Task item: Find the line with "(001) surface, 9.7" and the line with "formation energy -0.11" in the entries below; output exactly those two lines, every line between them, and no others.

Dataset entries
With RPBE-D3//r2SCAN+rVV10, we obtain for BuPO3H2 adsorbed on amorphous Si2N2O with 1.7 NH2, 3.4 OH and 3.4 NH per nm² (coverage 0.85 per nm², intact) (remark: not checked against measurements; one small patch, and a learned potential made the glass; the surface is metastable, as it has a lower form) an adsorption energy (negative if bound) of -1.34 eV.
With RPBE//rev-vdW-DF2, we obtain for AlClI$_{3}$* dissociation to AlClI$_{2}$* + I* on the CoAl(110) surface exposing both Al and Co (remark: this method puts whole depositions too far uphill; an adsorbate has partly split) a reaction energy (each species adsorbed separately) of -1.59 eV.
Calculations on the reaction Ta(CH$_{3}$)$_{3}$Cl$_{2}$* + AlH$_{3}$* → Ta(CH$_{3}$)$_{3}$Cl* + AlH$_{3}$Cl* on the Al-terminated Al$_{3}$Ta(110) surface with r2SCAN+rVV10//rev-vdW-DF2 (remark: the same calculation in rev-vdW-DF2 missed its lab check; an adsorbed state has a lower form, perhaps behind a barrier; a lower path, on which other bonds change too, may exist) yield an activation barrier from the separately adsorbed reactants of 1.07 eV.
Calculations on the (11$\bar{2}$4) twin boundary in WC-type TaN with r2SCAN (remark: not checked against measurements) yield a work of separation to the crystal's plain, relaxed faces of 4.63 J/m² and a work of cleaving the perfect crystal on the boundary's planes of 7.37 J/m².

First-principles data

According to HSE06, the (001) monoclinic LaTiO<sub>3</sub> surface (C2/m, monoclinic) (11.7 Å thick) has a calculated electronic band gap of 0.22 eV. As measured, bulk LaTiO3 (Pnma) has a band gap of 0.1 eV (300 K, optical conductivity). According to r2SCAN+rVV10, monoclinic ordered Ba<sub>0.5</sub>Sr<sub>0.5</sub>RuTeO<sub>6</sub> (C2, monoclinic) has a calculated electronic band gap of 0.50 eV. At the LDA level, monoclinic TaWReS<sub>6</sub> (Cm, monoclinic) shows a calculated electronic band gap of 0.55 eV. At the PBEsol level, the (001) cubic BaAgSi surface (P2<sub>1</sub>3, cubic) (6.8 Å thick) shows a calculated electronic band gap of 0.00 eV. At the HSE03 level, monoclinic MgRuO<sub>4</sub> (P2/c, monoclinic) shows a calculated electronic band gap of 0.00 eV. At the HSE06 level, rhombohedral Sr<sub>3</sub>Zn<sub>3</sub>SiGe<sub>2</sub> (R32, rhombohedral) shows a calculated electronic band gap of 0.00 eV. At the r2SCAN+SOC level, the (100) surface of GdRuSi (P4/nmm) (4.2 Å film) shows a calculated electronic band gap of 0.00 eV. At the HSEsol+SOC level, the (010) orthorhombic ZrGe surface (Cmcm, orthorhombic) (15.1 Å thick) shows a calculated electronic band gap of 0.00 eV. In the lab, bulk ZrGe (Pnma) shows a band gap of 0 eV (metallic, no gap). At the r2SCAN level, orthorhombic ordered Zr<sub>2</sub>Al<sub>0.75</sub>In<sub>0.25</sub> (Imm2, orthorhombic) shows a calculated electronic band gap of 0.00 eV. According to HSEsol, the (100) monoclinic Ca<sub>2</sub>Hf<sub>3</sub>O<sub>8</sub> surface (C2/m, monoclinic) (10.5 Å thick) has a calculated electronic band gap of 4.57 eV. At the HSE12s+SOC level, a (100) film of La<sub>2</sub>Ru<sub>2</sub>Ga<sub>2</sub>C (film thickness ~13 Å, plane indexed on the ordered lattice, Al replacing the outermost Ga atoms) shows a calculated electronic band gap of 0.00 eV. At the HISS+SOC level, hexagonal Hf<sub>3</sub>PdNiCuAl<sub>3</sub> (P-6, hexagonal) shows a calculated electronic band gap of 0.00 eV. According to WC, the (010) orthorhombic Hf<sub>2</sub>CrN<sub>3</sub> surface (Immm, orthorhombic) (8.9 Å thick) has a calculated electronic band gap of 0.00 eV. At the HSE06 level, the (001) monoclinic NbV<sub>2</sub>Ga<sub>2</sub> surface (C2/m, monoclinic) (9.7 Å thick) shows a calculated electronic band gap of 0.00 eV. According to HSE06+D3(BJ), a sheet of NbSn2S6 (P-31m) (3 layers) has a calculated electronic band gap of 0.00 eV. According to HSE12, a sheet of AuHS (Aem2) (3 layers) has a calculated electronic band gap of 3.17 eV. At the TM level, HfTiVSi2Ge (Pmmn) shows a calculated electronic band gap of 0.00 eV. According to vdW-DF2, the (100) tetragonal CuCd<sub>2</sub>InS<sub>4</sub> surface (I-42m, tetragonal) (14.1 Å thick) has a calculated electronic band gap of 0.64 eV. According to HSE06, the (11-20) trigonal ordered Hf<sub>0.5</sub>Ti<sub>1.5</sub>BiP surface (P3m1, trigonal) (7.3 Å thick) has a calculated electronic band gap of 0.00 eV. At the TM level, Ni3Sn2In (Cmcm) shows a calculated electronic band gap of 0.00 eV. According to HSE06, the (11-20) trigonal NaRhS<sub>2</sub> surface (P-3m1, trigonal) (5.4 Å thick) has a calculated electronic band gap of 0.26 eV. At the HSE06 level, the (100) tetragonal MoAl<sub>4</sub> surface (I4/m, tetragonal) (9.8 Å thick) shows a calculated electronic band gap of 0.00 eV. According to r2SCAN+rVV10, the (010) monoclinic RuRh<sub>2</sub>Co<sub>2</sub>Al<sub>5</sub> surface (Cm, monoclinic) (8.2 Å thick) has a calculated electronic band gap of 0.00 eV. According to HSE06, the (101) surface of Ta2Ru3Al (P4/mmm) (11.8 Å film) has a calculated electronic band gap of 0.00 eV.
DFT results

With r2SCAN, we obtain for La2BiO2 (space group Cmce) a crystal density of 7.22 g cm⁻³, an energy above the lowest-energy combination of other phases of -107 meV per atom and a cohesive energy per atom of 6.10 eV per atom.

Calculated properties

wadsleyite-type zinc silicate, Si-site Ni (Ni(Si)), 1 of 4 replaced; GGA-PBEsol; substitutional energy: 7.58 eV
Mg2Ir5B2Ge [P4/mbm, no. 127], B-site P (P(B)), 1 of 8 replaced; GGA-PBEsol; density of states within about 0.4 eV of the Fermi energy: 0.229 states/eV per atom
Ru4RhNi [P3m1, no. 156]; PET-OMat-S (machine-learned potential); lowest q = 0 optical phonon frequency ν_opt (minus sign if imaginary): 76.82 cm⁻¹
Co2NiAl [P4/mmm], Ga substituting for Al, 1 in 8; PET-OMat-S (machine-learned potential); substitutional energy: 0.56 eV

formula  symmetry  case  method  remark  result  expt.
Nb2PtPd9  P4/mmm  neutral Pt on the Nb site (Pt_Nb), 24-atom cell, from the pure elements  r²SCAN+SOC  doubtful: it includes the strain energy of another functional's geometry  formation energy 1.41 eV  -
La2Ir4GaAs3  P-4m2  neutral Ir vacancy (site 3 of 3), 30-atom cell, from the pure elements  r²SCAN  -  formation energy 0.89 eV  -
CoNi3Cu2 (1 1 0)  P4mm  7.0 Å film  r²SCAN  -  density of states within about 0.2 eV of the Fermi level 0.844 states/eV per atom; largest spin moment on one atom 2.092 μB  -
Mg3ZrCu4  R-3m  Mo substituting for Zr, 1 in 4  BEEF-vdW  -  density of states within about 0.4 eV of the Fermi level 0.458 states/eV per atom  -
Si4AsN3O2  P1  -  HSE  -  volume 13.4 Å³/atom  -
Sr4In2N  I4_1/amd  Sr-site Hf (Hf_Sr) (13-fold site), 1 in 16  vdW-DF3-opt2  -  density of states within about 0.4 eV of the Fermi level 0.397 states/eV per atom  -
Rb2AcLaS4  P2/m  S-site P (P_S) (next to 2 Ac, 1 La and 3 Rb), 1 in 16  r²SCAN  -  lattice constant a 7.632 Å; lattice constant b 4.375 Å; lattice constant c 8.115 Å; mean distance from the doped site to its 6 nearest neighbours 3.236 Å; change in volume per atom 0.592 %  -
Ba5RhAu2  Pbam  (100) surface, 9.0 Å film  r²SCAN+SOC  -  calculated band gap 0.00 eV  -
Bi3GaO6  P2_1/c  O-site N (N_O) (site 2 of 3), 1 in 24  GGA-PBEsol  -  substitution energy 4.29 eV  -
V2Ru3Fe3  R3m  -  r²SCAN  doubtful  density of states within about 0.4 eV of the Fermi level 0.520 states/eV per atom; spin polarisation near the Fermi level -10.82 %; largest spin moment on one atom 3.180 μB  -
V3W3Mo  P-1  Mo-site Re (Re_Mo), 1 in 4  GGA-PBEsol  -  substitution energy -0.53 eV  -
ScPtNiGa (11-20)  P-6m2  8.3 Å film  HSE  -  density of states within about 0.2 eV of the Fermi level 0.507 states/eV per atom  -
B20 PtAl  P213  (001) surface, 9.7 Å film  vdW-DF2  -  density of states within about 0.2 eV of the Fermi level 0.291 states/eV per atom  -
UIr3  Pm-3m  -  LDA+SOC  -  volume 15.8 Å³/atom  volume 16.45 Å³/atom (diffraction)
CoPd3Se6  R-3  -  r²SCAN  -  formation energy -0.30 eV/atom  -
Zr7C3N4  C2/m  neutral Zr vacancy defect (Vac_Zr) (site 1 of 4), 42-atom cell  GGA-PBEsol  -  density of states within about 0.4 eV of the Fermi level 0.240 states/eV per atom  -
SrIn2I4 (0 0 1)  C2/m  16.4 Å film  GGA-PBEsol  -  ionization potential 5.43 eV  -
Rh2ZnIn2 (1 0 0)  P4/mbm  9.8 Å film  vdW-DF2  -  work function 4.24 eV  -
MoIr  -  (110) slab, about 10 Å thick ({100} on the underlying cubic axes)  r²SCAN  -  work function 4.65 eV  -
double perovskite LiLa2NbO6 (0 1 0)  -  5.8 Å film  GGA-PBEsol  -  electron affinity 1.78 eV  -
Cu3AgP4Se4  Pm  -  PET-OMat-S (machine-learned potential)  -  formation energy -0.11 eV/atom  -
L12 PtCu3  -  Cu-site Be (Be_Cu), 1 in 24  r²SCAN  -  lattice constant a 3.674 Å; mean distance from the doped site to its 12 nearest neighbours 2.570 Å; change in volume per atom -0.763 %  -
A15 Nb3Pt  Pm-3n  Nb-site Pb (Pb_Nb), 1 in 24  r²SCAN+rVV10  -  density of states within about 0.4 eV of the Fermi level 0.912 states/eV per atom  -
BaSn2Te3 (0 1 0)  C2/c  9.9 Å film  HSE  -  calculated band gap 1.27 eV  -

Result of the task:
B20 PtAl  P213  (001) surface, 9.7 Å film  vdW-DF2  -  density of states within about 0.2 eV of the Fermi level 0.291 states/eV per atom  -
UIr3  Pm-3m  -  LDA+SOC  -  volume 15.8 Å³/atom  volume 16.45 Å³/atom (diffraction)
CoPd3Se6  R-3  -  r²SCAN  -  formation energy -0.30 eV/atom  -
Zr7C3N4  C2/m  neutral Zr vacancy defect (Vac_Zr) (site 1 of 4), 42-atom cell  GGA-PBEsol  -  density of states within about 0.4 eV of the Fermi level 0.240 states/eV per atom  -
SrIn2I4 (0 0 1)  C2/m  16.4 Å film  GGA-PBEsol  -  ionization potential 5.43 eV  -
Rh2ZnIn2 (1 0 0)  P4/mbm  9.8 Å film  vdW-DF2  -  work function 4.24 eV  -
MoIr  -  (110) slab, about 10 Å thick ({100} on the underlying cubic axes)  r²SCAN  -  work function 4.65 eV  -
double perovskite LiLa2NbO6 (0 1 0)  -  5.8 Å film  GGA-PBEsol  -  electron affinity 1.78 eV  -
Cu3AgP4Se4  Pm  -  PET-OMat-S (machine-learned potential)  -  formation energy -0.11 eV/atom  -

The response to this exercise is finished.